Review Reports

Round 1

Reviewer 1 Report

The authors reported the enhancement of blue emission of CsPb(Br/Cl)3 perovskite nanocrystal using calcium halide and ammonium ion. The performance improvement using the additives looks large, but the analysis of the causes of the improvement is not sufficient. More clear mechanism of roles of calcium halide and ammonium ion consistent with experiments should be provided for publication of this manuscript. At least, the following points should be clearly answered by the authors;

(1) The explanation of the role of ammonium ion in this manuscript is not clear. Where are NH4+ and COOR incorporated? Why does not gaseous desorption of NH4+ occur at the surface? How are the traps passivated by NH4 and COOR? Why don’t you measure FTIR to investigate the surface states of NH4+ and COOR?

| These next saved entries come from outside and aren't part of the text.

Relaxed structures from a DFT study of Re on Al's site at the 1/2⟨110⟩ edge dislocation in Al (Fm-3m)

They can include metastable forms and reference structures, such as a clean host or a free molecule. Learned potentials proposed many of the starting structures, and made any amorphous part.

The defect in the dipole's cell (Al743Re), relaxed in PBEsol with the first 504 atoms held:
744
Lattice="44.2214 0 0 0.0733 27.8419 2.4589 0 0 9.8355" pbc="T T T"
Al 5.705 1.381 0.748
Al 17.616 1.38 0.744
Al 8.663 1.494 0.717
Al 11.652 1.538 0.703
Al 14.649 1.497 0.713
Al 29.39 0.795 0.841
Al 26.454 0.918 0.82
Al 23.516 1.069 0.798
Al 44.054 1.094 0.795
Al 2.763 1.239 0.775
Al 20.571 1.227 0.774
Al 29.549 7.71 0.784
Al 32.38 7.662 0.786
Al 35.214 7.672 0.785
Al 38.047 7.735 0.78
Al 26.724 7.805 0.781
Al 40.875 7.838 0.775
Al 23.913 7.932 0.781
Al 43.688 7.966 0.775
Al 2.254 8.104 0.787
Al 21.132 8.079 0.795
Al 18.395 8.247 0.841
Al 4.997 8.258 0.827
Al 7.69 8.405 0.917
Al 15.707 8.394 0.939
Al 10.361 8.413 1.019
Al 13.035 8.398 1.031
Al 7.086 3.719 1.524
Al 16.238 3.718 1.517
Al 10.112 3.793 1.476
Al 13.195 3.79 1.47
Al 33.798 3.027 1.644
Al 27.994 3.139 1.628
Al 30.898 3.052 1.641
Al 36.697 3.073 1.636
Al 39.597 3.172 1.621
Al 25.085 3.265 1.61
Al 42.499 3.298 1.605
Al 1.188 3.435 1.587
Al 22.164 3.411 1.589
Al 4.118 3.578 1.564
Al 19.221 3.568 1.561
Al 28.193 10.083 1.593
Al 25.406 10.202 1.598
Al 0.751 10.38 1.605
Al 22.637 10.352 1.61
Al 3.505 10.539 1.625
Al 19.889 10.521 1.634
Al 22.864 17.443 1.628
Al 20.097 17.596 1.641
Al 6.101 17.719 1.649
Al 17.312 17.719 1.646
Al 8.904 17.8 1.65
Al 11.71 17.828 1.65
Al 14.514 17.8 1.649
Al 6.241 10.697 1.658
Al 17.155 10.689 1.668
Al 8.977 10.79 1.696
Al 11.7 10.8 1.716
Al 14.421 10.78 1.704
Al 11.655 6.036 2.095
Al 8.524 6.027 2.199
Al 14.783 6.018 2.173
Al 5.454 5.922 2.335
Al 17.883 5.912 2.322
Al 32.364 5.342 2.441
Al 29.497 5.393 2.436
Al 35.23 5.352 2.439
Al 38.097 5.42 2.431
Al 26.625 5.492 2.425
Al 40.967 5.527 2.42
Al 23.745 5.62 2.411
Al 43.842 5.652 2.407
Al 2.512 5.784 2.388
Al 20.845 5.761 2.386
Al 26.855 12.482 2.41
Al 24.095 12.63 2.425
Al 2.047 12.819 2.445
Al 21.346 12.799 2.448
Al 24.37 19.717 2.442
Al 1.468 26.739 2.443
Al 22.008 26.727 2.445
Al 4.394 26.88 2.424
Al 19.069 26.879 2.423
Al 7.321 27.003 2.404
Al 16.133 27.007 2.401
Al 4.802 12.976 2.467
Al 18.598 12.964 2.473
Al 7.563 13.094 2.491
Al 10.326 13.146 2.512
Al 13.083 13.143 2.515
Al 15.841 13.085 2.497
Al 21.592 19.866 2.459
Al 4.633 19.992 2.464
Al 18.784 19.995 2.46
Al 7.463 20.091 2.46
Al 10.297 20.148 2.455
Al 13.13 20.15 2.454
Al 15.961 20.096 2.456
Al 24.955 26.569 2.469
Al 22.045 1.147 3.245
Al 1.297 1.166 3.244
Al 4.233 1.311 3.221
Al 19.095 1.305 3.219
Al 7.181 1.444 3.191
Al 16.135 1.446 3.186
Al 10.153 1.526 3.166
Al 13.155 1.528 3.164
Al 30.964 7.679 3.245
Al 33.797 7.66 3.245
Al 36.631 7.697 3.241
Al 28.135 7.753 3.241
Al 39.463 7.782 3.236
Al 25.316 7.866 3.239
Al 42.284 7.9 3.233
Al 0.865 8.034 3.237
Al 22.517 8.003 3.244
Al 25.527 14.91 3.235
Al 27.922 0.852 3.29
Al 24.986 0.992 3.268
Al 42.591 1.023 3.263
Al 3.632 8.179 3.261
Al 19.757 8.16 3.271
Al 6.349 8.34 3.325
Al 17.047 8.333 3.343
Al 22.78 15.08 3.26
Al 20.027 15.244 3.281
Al 3.373 15.255 3.282
Al 6.145 15.385 3.292
Al 17.263 15.379 3.293
Al 8.927 15.467 3.3
Al 11.709 15.494 3.305
Al 14.488 15.464 3.302
Al 23.22 22.108 3.301
Al 20.329 22.245 3.282
Al 5.983 22.359 3.272
Al 8.851 22.444 3.263
Al 14.583 22.448 3.261
Al 17.453 22.364 3.269
Al 11.717 22.477 3.258
Al 9.027 8.428 3.433
Al 11.697 8.394 3.499
Al 14.37 8.41 3.452
Al 11.652 3.796 3.923
Al 2.65 3.506 4.036
Al 20.697 3.488 4.035
Al 17.735 3.647 4
Al 5.596 3.651 4.005
Al 8.59 3.769 3.958
Al 14.726 3.768 3.95
Al 32.348 3.03 4.102
Al 35.247 3.042 4.1
Al 29.447 3.089 4.094
Al 38.147 3.118 4.088
Al 26.541 3.199 4.078
Al 41.047 3.233 4.072
Al 23.627 3.337 4.059
Al 43.952 3.366 4.055
Al 29.592 10.04 4.051
Al 26.798 10.138 4.054
Al 24.019 10.274 4.062
Al 43.587 10.305 4.057
Al 21.261 10.434 4.079
Al 2.13 10.458 4.072
Al 4.874 10.62 4.099
Al 18.521 10.609 4.109
Al 15.787 10.747 4.146
Al 7.609 10.757 4.136
Al 24.239 17.359 4.075
Al 21.483 17.522 4.095
Al 4.702 17.663 4.107
Al 18.706 17.662 4.103
Al 7.502 17.765 4.108
Al 10.307 17.821 4.109
Al 13.113 17.821 4.108
Al 15.914 17.766 4.107
Al 24.828 24.307 4.126
Al 21.895 24.46 4.102
Al 4.472 24.598 4.084
Al 18.979 24.6 4.082
Al 7.372 24.71 4.068
Al 16.072 24.715 4.065
Al 10.271 24.779 4.057
Al 13.17 24.782 4.056
Al 10.341 10.801 4.169
Al 13.059 10.794 4.173
Al 10.096 6.039 4.586
Al 13.213 6.032 4.57
Al 6.968 5.985 4.738
Al 16.353 5.978 4.715
Al 19.376 5.836 4.822
Al 3.973 5.853 4.828
Al 11.724 27.094 4.846
Al 33.797 5.339 4.899
Al 28.062 5.438 4.89
Al 30.931 5.361 4.898
Al 36.663 5.38 4.894
Al 39.532 5.47 4.885
Al 25.187 5.554 4.878
Al 42.403 5.588 4.873
Al 1.063 5.718 4.858
Al 22.299 5.689 4.859
Al 25.473 12.552 4.875
Al 22.72 12.714 4.894
Al 3.424 12.899 4.914
Al 19.973 12.884 4.919
Al 6.181 13.042 4.938
Al 17.221 13.032 4.944
Al 22.986 19.793 4.912
Al 20.191 19.933 4.919
Al 6.047 20.046 4.921
Al 17.374 20.05 4.917
Al 8.88 20.126 4.916
Al 14.546 20.129 4.914
Al 11.713 20.156 4.913
Al 26.432 26.49 4.943
Al 23.481 26.648 4.915
Al 2.931 26.811 4.892
Al 20.538 26.804 4.893
Al 5.857 26.946 4.872
Al 17.601 26.947 4.871
Al 8.787 27.05 4.854
Al 14.664 27.054 4.852
Al 8.945 13.128 4.961
Al 14.462 13.121 4.967
Al 11.705 13.151 4.976
Al 8.663 1.494 5.635
Al 11.652 1.538 5.621
Al 14.649 1.497 5.631
Al 26.454 0.919 5.738
Al 23.516 1.069 5.716
Al 44.054 1.094 5.713
Al 2.763 1.239 5.692
Al 20.571 1.227 5.692
Al 5.705 1.381 5.666
Al 17.616 1.38 5.662
Al 29.549 7.71 5.702
Al 32.38 7.662 5.704
Al 35.214 7.672 5.702
Al 38.047 7.735 5.698
Al 26.724 7.805 5.698
Al 40.875 7.838 5.693
Al 23.913 7.932 5.698
Al 43.688 7.966 5.693
Al 2.254 8.104 5.704
Al 21.132 8.079 5.712
Al 4.997 8.258 5.745
Al 24.154 14.994 5.707
Al 21.405 15.164 5.73
Al 4.758 15.325 5.746
Al 18.647 15.317 5.747
Al 21.772 22.178 5.749
Al 4.548 22.304 5.736
Al 18.89 22.308 5.734
Al 7.418 22.407 5.726
Al 16.018 22.412 5.723
Al 10.284 22.468 5.719
Al 13.15 22.47 5.718
Al 29.39 0.795 5.759
Al 18.395 8.247 5.759
Al 7.69 8.405 5.835
Al 7.536 15.433 5.756
Al 15.876 15.428 5.757
Al 10.318 15.488 5.762
Al 13.099 15.486 5.763
Al 24.678 22.036 5.776
Al 10.361 8.413 5.937
Al 13.035 8.397 5.948
Al 15.707 8.394 5.856
Al 7.086 3.719 6.442
Al 16.238 3.718 6.435
Al 10.112 3.792 6.393
Al 13.195 3.789 6.388
Al 27.994 3.139 6.546
Al 39.597 3.172 6.539
Al 25.085 3.265 6.528
Al 42.499 3.298 6.522
Al 1.188 3.435 6.505
Al 22.164 3.411 6.507
Al 4.118 3.578 6.481
Al 19.221 3.568 6.479
Al 28.193 10.083 6.511
Al 25.406 10.202 6.516
Al 0.751 10.38 6.522
Al 22.637 10.352 6.528
Al 3.505 10.539 6.543
Al 22.864 17.443 6.545
Al 20.435 24.532 6.55
Al 5.922 24.658 6.534
Al 17.525 24.662 6.532
Al 8.822 24.752 6.52
Al 11.72 24.79 6.514
Al 14.621 24.756 6.518
Al 33.798 3.027 6.561
Al 30.898 3.052 6.558
Al 36.697 3.073 6.554
Al 19.889 10.521 6.552
Al 6.241 10.697 6.576
Al 17.155 10.689 6.586
Al 8.977 10.79 6.614
Al 11.7 10.8 6.634
Al 14.421 10.78 6.622
Al 20.097 17.596 6.559
Al 6.101 17.719 6.567
Al 17.312 17.719 6.564
Al 8.904 17.8 6.567
Al 11.71 17.828 6.567
Al 14.514 17.8 6.566
Al 23.359 24.385 6.572
Al 3.02 24.534 6.551
Al 11.655 6.036 7.013
Al 8.525 6.027 7.116
Al 14.782 6.018 7.09
Al 17.883 5.912 7.24
Al 38.097 5.42 7.349
Al 26.625 5.492 7.343
Al 40.967 5.527 7.338
Al 23.745 5.62 7.328
Al 43.842 5.652 7.325
Al 2.512 5.784 7.306
Al 20.845 5.761 7.304
Relaxed point defects in BaTi5O11 (P21/c)

Each is one defect in a periodic cell, named by the atoms that it adds and removes. Nearby atoms may have rearranged, and its site needn't be the most stable one. Unless it was free, the lattice is the bulk crystal's, which may come from another functional.

Y in place of one Ti atom (Ba8O88Ti39Y, charge +2, atomic moments summing to 0.8 μB), loosely relaxed in r2SCAN:
136
Lattice="-6.4276 0 7.581 -8.6621 0 -7.5854 0 -14.0913 0" pbc="T T T"
Ti -9.498 -2.24 -6.393
O -8.147 -1.021 -6.33
Ti -8.113 -9.544 -6.147
O -7.807 -5.751 -5.894
Ba -9.896 -12.938 -5.842
O -6.621 -10.687 -5.729
Ti -6.571 -7.248 -5.364
O -10.675 -1.437 -5.037
O -9.272 -10.483 -4.773
O -8.998 -3.358 -4.785
O -7.476 -13.068 -4.599
O -7.599 -8.408 -4.352
O -5.918 -1.22 -4.441
Ti -7.495 -4.512 -4.332
Ti -6.25 -11.823 -4.212
O -5.982 -5.814 -4.059
O -4.423 -10.6 -3.831
O -11.785 -3.479 -3.78
O -10.232 -8.432 -3.558
Ti -9.96 -2.282 -3.406
O -10.28 -12.907 -3.169
Ti -8.711 -9.65 -3.205
O -8.545 -5.515 -3.141
O -8.72 -1.045 -3.001
O -6.788 -3.602 -2.882
O -7.181 -10.765 -2.814
O -11.562 -6.054 -2.673
O -5.494 -12.682 -2.589
Ti -12.719 -4.721 -2.629
Ti -5.085 -4.747 -2.628
O -3.829 -6.066 -2.526
Ti -11.353 -11.686 -2.358
Ti -3.776 -11.645 -2.371
Ba -13.293 -8.218 -2.104
O -11.078 -1.288 -2.095
O -3.526 -1.275 -2.093
Ba -5.584 -8.229 -1.991
Y -9.725 -6.88 -1.994
O -9.902 -10.461 -1.868
O -2.299 -10.463 -1.92
O -9.597 -3.388 -1.867
Ti -9.636 -13.98 -1.77
Ti -2.086 -13.964 -1.792
Ba -6.27 -1.193 -1.762
O -8.341 -8.559 -1.576
Ti -8.052 -4.487 -1.422
O -8.037 -13.1 -1.287
O -6.307 -5.554 -1.266
Ti -6.642 -11.932 -1.212
O -13.936 -5.595 -1.238
O -12.525 -10.704 -0.976
O -4.969 -10.747 -0.977
O -12.273 -3.678 -0.971
O -4.654 -3.653 -0.995
O -3.163 -8.105 -0.782
O -10.795 -12.736 -0.677
O -3.213 -12.726 -0.682
O -1.6 -5.879 -0.646
Ti -10.775 -2.453 -0.549
Ti -3.223 -2.421 -0.544
O -8.898 -5.664 -0.437
Ti -9.064 -9.743 -0.262
Ti -1.906 -9.318 -0.344
O -11.427 -7.03 -0.305
O -9.248 -1.215 -0.222
O -1.678 -1.216 -0.227
O -0.083 -10.515 -0.047
O -14.996 -3.567 0.01
O -7.329 -3.403 -0.018
O -7.566 -10.703 0.084
O -13.41 -12.857 0.196
O -5.802 -12.919 0.187
Ti -5.613 -4.746 0.332
Ti -13.46 -4.609 0.304
Ti -11.872 -11.669 0.507
Ti -4.259 -11.68 0.52
O -5.987 -8.203 0.637
O -11.759 -6.132 0.635
O -11.857 -1.385 0.647
O -13.556 -8.196 0.702
O -4.309 -1.379 0.657
O -4.371 -5.987 0.786
O -10.083 -3.368 0.944
O -10.367 -10.49 0.956
O -2.808 -10.476 0.95
O -2.555 -3.365 0.958
Ti -8.334 -2.272 1.144
O -8.767 -8.551 1.164
O -1.195 -8.515 1.255
O -7.052 -0.981 1.307
Ti -6.84 -9.466 1.599
O -6.745 -5.71 1.649
Ba -8.802 -12.961 1.772
O -5.44 -10.685 1.847
O -12.703 -3.711 1.836
Ti -12.973 -0.156 1.758
Ti -5.443 -0.137 1.77
O -5.237 -3.629 1.917
Ti -5.291 -7.096 2.021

(2) The explanation of the role of calcium halide in this manuscript is not clear. How do you conclude that Ca ions are doped only at the surface, not in the bulk? The unchanged lattice parameter in XRD analysis in the manuscript may not be an answer when the amount of doping is below 1%. Many researchers accept that undercoordinated Pb ions behave as charge traps in perovskite, but how can calcium halide can passivate the undercoordinated Pb ions. How can the calcium halide result in halide rich surface?

 

Author Response

Please see the attachment.

Author Response File: Author Response.pdf

 

Reviewer 2 Report

The article focuses on the addition of calcium halides and ammonium to lead(II) halide nanocrystals to increase the quantum yield of their blue emission. The authors succeed in dramatically increasing the quantum yield for emission through surface coordination of calcium halides to the nanocrystals as observed in the time-resolved photoluminescence and absolute quantum yield. The main conclusions from the work are supported by the data, but there are substantive problems with the presentation of the experimental section and it is unclear if all of the measurements are being correctly interpreted.

 

The work needs a thorough spelling and grammar check.

 

The organization of the article needs work. Section 2 is missing all the experimental details related to characterization or how the LED are made. While this is included in the supporting information, overall the details are insufficient for another researcher to reproduce the author’s data. The authors need to include the characterization in main article and expand upon the text so that the author’s work could potentially be duplicated. The experimental details for the quantum yield measurements must be expanded upon, none the least since the quantum yield is a major finding of the article. Both Section 3 and Section 4 are called “Discussion”. The authors need to pick one section to focus their discussion on.

 

Lines 146 and 149: Since the authors are implicitly comparing energies, they should convert the FWHM to energy (eV or cm-1) instead of using wavelength (nm). Wavelengths convert to different energies depending on where in the spectrum they are measured. A FWHM of 20 nm near 800 nm is a much smaller energy distribution than near 400 nm.

 

Lines 164-166: The authors need to explain how they made their LEDs in the experimental section.

 

Lines 173-175: How did the authors calculate the color temperature and similarity to standards? No details are provided in the article.

 

XPS and FTIR data: The interpretation of the XPS is unclear. The authors observe rather uniform shifts in the peak positions, that would suggest that the Fermi energy is shifting or that the particles are charging. I don’t think that the shifts the authors suggest are meaningful. As well, the nitrogen peaks positions shift more than one would expect based solely on protonation. Did the authors consider that oxidized nitrogen species could be present? In the FTIR section of the supporting information, the authors do not provide a convincing case that any NH4+ cations are actually included on the surface of the particles. The vibrations could be merely attributed to a higher concentration of OLA on the surface, since there appears to be an increase in the intensity of the C-H stretches along with an increase in the N-H bending modes.

 

The time-resolved PL and TAS data are definitely consistent with the author’s interpretation of surface defect passivation by calcium halides. There is a bit of disagreement between the PL and TAS in terms of the time scales for emission decay (>10 ns) and bleach recovery (<10 ns). The authors should say something about this in the article.

Author Response

Please see the attachment.

Author Response File: Author Response.pdf

 

Round 2

Reviewer 1 Report

The manuscript has been improved after the revision. Therefore, I would recommend this manuscript for publication in Nanomaterials.